Should Reata leave Sundance Square, the restaurant will follow the exodus of many retail stores and restaurants that have left the 35-square-block entertainment district. Earlier this year, Sundance Square’s website listed 40 businesses that were open and 47 that had closed. The map with those listings has since been removed from the Sundance Square website.

Ed and Sasha Bass recently announced a competition called the Next Big Idea. Its aim is to identify “passionate entrepreneurs” who could operate their budding businesses in space previously leased by national brand retailers such as The Loft, Jos. A. Bank, White House/Black Market and restaurants such as 5 Guys Hamburgers, Taco Diner and Pizzeria Uno.

“We haven’t given up on the idea of (Reata) staying in Sundance Square,” said Andy Taft, president of Downtown Fort Worth Inc. “We will do whatever it takes to help them stay downtown.”

Bob Jameson, president and CEO of Visit Fort Worth, said, “Reata has been an important part of Fort Worth’s history and will continue to be because the restaurant reflects Fort Worth’s heritage. We’re used to them being downtown, and it’s hard to think of them not being there.”

Fort Worth’s Reata is the second restaurant opened by the Micallef family.

The original restaurant opened 27 years ago, 463 miles west in Alpine, Texas.
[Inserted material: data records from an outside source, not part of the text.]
DFT results

gas-phase ion-pair formation e⁻ + SiEtCl2 → SiEtCl⁺ + Cl⁻ + e⁻ by PBE0-D3(BJ)//ωB97X-D3(BJ) (remark: not checked against measurements) -> Eth (thermochemical, 0 K) 8.23 eV
Σ31 (7-32)[11-2] symmetric tilt grain boundary in bcc W by r²SCAN -> radius of the largest empty sphere, measured to the nearest atom center 2.22 Å
low quartz (silica), Mg(Si)-Sn(Si) complex, μ_tot(q = +1) = 1 μB, μ_tot(q = 0) = 0 μB by DD-r2SCAN (remark: it has rearranged away from the named sites; the same atoms are lower as another defect; such values missed their lab check) -> free-to-bound emission linewidth at 0 K (electron capture in charge state +1) 0.65 eV, emission bandwidth at 0 K for hole capture by a center of charge 0 0.65 eV
reactant complex of the gas-phase protolysis Ni(tmeda)Cl2 + CH3OH → Ni(tmeda)(CH3O)Cl + HCl, triplet; tmeda: tetramethylethylenediamine by r2SCAN-D4//ωB97X-D3(BJ) (remark: not checked against measurements) -> relative enthalpy at 298 K (vs. separated reactants) -56.5 kJ mol⁻¹
Mo(NH2)Br* decomposition to Mo(NH)Br* + H* over Mo/N-terminated β-Mo2N(001) by rev-vdW-DF2 (remark: this method puts whole depositions too far uphill; the program warned about an electronic state) -> reaction energy for separately adsorbed reactants and products -0.10 eV
electron-induced heterolytic cleavage SeF3 → SeF2⁺ + F⁻ in the gas phase by r2SCAN-D4//ωB97X-D3(BJ) (remark: not checked against measurements) -> Eth (thermochemical, 0 K) 9.40 eV
isolated slab with 8 metal-atom layers built from bulk P42/nmc Hf0.5Zr0.5O2 in the (110) orientation, 3.6 x 3.6 x 5.2 Å reference cell for hkl, interleaved Hf and Zr planes, top and bottom surfaces each with 2 H2O adsorbed per 26 Å² cell by PBEsol on r2SCAN+rVV10 geometries (remark: the same calculation in r2SCAN+rVV10 missed its lab check; it may have no barrier to the lower form; only metastable) -> surface energy σ (mean of both faces, relative to the crystal and free H2O at 0 K) -0.31 J/m^2, E_ads per H2O on the clean slab (negative if exothermic) -1.670 eV
purple plague (Fm-3m), oxygen trapped by the gold vacancy, oxygen absorbed from gaseous O2 at a site bordered by 3 Al, counting the cost of creating the vacancy by moving one Au to its elemental phase by r2SCAN+rVV10 on rescaled r2SCAN geometries (remark: not checked against measurements) -> E_sol (no ZPE) -0.88 eV, energy of dissolution (r2SCAN ZPVE included) -0.86 eV
gaseous SbEtCl2, name: dichloro(ethyl)antimony by binary-encounter-Bethe (BEB) theory on Hartree-Fock orbitals with an ωB97M-V threshold (remark: not checked against measurements) -> total electron-impact ionization cross section at the peak 15.7 Å², electron impact energy at maximum σ_ion 68 eV
H/Si(110), reaction Ga(CH3)3(g) + H* → Ga(CH3)2* + CH4(g) (exchange with a surface group; the two bonds swap partners) at a surface Si atom, 1.25 nm² surface cell by transition-state theory on HSE06-D3(BJ)//r2SCAN+rVV10 with a ωB97M-V cluster correction (remark: not checked against measurements) -> log10 k for the surface reaction of the adsorbed reactant (k in s⁻¹, 800 °C) 4.5, log10 k for the surface reaction of the adsorbed reactant (k in s⁻¹, 1000 °C) 5.7
hydrogen interstitial (H_i) in a-In-Ga-Zn-O with In:Ga:Zn = 1:4:1, model 2 (174 atoms/cell), Fermi level at EC, reservoir ½H2 by HISS (remark: a learned potential made the glass; the activation energy is too high, to judge by measurements) -> formation energy of the most stable site plus percolation barrier for migration, charge +1 1.34 eV
gas-phase reaction RhCl(PF3)2 + N2H4 → Rh(NH2NH)(PF3)2 + HCl by transition-state theory with Eckart tunneling on r2SCAN-D4//ωB97X-D3(BJ) (remark: the same calculation in ωB97M-V missed its lab check on rates; overstated, as the saddle lies below the reactants; the pair may be trapped as a complex) -> base-10 logarithm of the limiting high-pressure rate constant k∞ in cm³ molecule⁻¹ s⁻¹ at 100 °C -9.4, base-10 logarithm of the limiting high-pressure rate constant k∞ in cm³ molecule⁻¹ s⁻¹ at 200 °C -9.6, base-10 logarithm of the limiting high-pressure rate constant k∞ in cm³ molecule⁻¹ s⁻¹ at 300 °C -10.4, base-10 logarithm of the limiting high-pressure rate constant k∞ in cm³ molecule⁻¹ s⁻¹ at 400 °C -11.1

“Reata was borne out of one rancher’s desire to get a good meal,” Micallef said in a statement. A year later, friends convinced the rancher, Mike Micallef’s father Al, to open a second restaurant in Fort Worth.

“Everyone told him no one could operate a successful restaurant in downtown Fort Worth … 35 stories high … in an office tower with a parking garage operated by a bank! Good thing this rancher wasn’t much for listening to naysayers,” Micallef said.

The restaurant was an immediate success.

“Yes, Dad, you were right,” Micallef said. “There I said it.”

Six weeks after a deadly tornado on March 28, 2000, devastated the former Bank One Tower where Reata was located, the restaurant re-opened and was the only business operating in the skyscraper.

The damaged building finally closed in February 2001 and Reata moved the following year to the former Caravan of Dreams space in Sundance Square, a 20,000-square-foot, four-story building that includes a rooftop bar, geodesic dome and patio dining.

Also in 2002, Reata opened a catering business and started its first pop-up restaurant at the Fort Worth Stock Show & Rodeo. The partnership has continued with the Stock Show & Rodeo and has expanded to three locations, Micallef said.